■ Work to complete:
Output only the lines below that start at the line containing "functional: PBEsol0" and end at the line containing "cell otherwise fixed", with both ends kept.

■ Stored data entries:
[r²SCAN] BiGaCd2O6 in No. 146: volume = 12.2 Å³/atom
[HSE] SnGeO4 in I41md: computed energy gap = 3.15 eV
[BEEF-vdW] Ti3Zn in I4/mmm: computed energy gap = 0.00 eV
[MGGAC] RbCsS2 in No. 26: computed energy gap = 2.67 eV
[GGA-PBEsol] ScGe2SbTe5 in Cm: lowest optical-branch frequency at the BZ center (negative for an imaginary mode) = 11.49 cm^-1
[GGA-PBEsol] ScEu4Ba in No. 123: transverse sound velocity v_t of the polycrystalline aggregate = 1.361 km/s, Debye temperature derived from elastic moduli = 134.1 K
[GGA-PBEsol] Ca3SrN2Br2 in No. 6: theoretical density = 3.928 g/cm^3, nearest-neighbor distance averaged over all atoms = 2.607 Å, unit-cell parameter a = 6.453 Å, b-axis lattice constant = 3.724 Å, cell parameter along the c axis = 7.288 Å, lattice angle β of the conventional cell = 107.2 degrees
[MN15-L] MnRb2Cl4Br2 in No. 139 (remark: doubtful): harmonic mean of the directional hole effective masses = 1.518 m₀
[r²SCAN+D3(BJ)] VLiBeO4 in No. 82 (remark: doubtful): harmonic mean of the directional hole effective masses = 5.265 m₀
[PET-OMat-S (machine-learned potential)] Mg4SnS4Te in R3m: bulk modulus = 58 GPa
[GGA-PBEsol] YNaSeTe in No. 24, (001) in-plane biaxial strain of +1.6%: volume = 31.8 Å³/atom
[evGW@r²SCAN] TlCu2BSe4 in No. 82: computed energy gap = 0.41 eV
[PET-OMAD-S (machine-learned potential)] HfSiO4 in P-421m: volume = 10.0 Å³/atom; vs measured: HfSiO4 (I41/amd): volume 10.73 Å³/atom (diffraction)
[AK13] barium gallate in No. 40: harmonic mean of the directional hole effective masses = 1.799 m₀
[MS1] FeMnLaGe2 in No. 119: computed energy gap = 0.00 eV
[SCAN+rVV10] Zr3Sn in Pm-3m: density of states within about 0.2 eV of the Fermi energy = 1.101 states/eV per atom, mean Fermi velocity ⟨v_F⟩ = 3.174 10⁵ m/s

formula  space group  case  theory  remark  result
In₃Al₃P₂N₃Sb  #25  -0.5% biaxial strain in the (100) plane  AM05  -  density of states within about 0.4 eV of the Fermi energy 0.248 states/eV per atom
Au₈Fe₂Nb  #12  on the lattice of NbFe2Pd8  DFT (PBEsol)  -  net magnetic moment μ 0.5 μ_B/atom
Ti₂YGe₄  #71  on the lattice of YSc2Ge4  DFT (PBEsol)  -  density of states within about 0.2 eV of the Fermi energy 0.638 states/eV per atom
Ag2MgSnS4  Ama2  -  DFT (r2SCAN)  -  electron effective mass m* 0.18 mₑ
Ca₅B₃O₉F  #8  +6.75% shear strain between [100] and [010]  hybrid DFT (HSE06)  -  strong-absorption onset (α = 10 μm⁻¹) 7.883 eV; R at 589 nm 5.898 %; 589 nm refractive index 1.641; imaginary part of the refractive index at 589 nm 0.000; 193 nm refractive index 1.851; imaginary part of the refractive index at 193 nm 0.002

==

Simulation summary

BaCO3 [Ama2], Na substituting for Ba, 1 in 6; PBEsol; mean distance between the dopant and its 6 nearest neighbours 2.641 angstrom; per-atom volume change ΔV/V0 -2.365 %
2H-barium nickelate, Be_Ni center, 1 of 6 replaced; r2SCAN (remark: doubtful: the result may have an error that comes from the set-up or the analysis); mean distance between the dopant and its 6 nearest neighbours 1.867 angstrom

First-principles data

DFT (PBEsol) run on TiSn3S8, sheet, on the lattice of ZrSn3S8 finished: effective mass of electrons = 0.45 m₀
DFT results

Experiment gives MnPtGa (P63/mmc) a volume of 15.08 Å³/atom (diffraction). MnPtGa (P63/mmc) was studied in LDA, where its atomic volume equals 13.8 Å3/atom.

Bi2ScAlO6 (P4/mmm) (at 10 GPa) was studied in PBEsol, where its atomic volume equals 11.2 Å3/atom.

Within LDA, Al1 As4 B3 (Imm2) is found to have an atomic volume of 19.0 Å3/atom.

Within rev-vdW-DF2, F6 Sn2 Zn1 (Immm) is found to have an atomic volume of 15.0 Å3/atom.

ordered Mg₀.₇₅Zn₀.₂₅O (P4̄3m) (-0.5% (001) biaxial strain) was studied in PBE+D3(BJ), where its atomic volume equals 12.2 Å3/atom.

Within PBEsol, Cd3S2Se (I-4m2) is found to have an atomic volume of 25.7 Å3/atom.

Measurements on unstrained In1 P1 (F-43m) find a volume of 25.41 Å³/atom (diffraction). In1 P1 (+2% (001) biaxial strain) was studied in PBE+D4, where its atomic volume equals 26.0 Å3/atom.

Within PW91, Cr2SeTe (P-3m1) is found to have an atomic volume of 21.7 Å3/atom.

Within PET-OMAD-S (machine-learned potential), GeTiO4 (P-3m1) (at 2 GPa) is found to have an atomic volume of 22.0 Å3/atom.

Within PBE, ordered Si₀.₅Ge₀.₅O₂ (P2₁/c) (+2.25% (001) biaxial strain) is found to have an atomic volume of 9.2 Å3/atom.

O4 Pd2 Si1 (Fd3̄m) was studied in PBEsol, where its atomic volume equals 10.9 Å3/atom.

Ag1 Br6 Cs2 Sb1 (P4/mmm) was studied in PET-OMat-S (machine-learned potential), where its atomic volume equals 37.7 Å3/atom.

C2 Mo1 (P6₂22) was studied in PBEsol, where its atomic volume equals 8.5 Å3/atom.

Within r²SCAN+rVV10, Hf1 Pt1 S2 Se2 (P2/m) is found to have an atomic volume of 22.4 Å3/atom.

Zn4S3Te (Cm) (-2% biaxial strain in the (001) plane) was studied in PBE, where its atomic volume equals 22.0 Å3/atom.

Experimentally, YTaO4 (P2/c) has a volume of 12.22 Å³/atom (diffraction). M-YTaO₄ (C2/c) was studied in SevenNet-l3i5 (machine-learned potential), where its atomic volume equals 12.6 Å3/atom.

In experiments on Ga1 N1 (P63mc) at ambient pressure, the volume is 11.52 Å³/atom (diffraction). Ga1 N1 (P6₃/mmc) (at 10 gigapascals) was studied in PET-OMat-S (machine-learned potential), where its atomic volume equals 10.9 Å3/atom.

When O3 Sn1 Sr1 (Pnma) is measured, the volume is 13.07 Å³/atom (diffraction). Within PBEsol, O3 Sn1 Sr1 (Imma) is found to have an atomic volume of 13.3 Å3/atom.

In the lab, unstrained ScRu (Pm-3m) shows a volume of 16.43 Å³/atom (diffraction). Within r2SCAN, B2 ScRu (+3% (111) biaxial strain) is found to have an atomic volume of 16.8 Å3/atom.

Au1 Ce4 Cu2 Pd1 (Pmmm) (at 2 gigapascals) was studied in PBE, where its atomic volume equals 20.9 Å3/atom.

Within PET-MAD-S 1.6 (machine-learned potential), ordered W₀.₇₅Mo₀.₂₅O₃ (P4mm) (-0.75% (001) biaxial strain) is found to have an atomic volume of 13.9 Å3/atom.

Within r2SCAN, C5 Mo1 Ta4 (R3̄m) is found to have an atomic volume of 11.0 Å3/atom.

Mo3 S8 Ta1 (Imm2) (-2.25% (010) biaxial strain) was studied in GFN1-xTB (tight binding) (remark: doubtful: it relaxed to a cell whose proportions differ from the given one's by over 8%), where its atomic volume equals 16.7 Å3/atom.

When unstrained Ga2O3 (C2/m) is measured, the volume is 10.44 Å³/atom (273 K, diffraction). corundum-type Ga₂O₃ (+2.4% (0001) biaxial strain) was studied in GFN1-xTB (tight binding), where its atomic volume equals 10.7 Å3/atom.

--

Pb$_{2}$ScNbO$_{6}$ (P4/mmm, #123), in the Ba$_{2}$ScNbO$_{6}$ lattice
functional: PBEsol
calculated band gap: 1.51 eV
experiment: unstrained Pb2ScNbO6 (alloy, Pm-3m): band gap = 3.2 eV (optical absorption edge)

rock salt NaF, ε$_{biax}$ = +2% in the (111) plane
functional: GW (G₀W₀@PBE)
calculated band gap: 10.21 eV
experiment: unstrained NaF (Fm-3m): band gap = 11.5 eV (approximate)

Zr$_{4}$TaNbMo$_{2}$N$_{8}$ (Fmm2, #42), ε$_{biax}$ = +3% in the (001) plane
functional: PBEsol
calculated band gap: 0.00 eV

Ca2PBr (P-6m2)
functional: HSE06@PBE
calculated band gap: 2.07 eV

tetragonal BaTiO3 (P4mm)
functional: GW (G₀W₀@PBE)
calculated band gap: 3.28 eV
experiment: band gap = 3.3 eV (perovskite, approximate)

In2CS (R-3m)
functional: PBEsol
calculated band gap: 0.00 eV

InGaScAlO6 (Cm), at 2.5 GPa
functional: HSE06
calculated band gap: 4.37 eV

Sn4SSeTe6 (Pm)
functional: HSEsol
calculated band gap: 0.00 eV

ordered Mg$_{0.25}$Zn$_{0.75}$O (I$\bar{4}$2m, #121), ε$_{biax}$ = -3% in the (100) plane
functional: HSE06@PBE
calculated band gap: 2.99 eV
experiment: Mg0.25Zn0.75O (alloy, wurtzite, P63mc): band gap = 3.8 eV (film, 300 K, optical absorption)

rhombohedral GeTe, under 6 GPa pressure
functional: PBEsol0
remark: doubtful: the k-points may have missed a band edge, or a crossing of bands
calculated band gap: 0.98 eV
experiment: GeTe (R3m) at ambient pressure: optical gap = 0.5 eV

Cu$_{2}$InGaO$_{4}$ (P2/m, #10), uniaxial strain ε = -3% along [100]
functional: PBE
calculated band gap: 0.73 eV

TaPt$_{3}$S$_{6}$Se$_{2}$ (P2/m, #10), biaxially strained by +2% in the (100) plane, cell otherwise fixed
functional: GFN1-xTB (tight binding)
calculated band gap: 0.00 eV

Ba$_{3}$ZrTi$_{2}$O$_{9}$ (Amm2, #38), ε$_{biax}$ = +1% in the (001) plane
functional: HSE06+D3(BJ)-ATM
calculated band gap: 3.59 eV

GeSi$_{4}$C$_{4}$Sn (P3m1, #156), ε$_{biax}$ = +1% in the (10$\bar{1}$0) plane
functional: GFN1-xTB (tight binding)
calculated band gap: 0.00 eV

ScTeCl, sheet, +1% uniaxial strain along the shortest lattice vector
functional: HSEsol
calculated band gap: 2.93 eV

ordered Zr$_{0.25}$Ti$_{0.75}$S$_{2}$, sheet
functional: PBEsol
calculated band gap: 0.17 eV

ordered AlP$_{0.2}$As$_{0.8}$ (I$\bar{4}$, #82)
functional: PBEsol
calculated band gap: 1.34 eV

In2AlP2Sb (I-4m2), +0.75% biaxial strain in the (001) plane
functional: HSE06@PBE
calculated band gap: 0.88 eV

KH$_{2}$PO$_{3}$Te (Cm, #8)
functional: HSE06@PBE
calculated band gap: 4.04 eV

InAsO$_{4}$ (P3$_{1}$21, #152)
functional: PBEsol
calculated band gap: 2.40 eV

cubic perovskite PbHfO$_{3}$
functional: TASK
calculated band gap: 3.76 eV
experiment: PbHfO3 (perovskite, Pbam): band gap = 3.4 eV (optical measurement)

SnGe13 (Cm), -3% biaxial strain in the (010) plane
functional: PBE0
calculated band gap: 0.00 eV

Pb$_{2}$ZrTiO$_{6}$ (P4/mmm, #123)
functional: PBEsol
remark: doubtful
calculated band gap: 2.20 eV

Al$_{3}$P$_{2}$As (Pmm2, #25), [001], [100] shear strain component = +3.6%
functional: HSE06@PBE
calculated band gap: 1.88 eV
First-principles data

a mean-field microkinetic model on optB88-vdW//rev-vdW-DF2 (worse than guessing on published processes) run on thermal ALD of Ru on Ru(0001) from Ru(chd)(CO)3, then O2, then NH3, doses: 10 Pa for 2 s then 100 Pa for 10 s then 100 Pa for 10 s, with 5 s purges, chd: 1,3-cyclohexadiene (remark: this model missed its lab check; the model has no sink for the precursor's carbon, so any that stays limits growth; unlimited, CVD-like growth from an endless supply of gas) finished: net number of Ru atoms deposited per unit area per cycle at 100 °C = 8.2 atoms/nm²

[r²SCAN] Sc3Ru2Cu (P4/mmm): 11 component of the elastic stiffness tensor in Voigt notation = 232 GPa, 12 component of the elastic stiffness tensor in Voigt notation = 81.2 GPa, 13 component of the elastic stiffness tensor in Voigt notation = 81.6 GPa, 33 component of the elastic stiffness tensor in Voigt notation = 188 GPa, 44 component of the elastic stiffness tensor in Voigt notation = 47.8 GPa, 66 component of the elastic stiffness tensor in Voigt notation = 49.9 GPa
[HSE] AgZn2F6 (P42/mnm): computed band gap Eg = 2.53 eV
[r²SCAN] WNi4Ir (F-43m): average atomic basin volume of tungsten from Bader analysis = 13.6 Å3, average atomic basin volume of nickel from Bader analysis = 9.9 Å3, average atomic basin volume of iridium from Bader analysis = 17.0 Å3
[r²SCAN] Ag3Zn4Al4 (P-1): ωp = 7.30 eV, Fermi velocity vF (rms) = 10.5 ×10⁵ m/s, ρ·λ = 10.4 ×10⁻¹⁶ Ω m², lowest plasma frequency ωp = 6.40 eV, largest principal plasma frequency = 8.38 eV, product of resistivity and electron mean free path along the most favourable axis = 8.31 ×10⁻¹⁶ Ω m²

■ Response below:
functional: PBEsol0
remark: doubtful: the k-points may have missed a band edge, or a crossing of bands
calculated band gap: 0.98 eV
experiment: GeTe (R3m) at ambient pressure: optical gap = 0.5 eV

Cu$_{2}$InGaO$_{4}$ (P2/m, #10), uniaxial strain ε = -3% along [100]
functional: PBE
calculated band gap: 0.73 eV

TaPt$_{3}$S$_{6}$Se$_{2}$ (P2/m, #10), biaxially strained by +2% in the (100) plane, cell otherwise fixed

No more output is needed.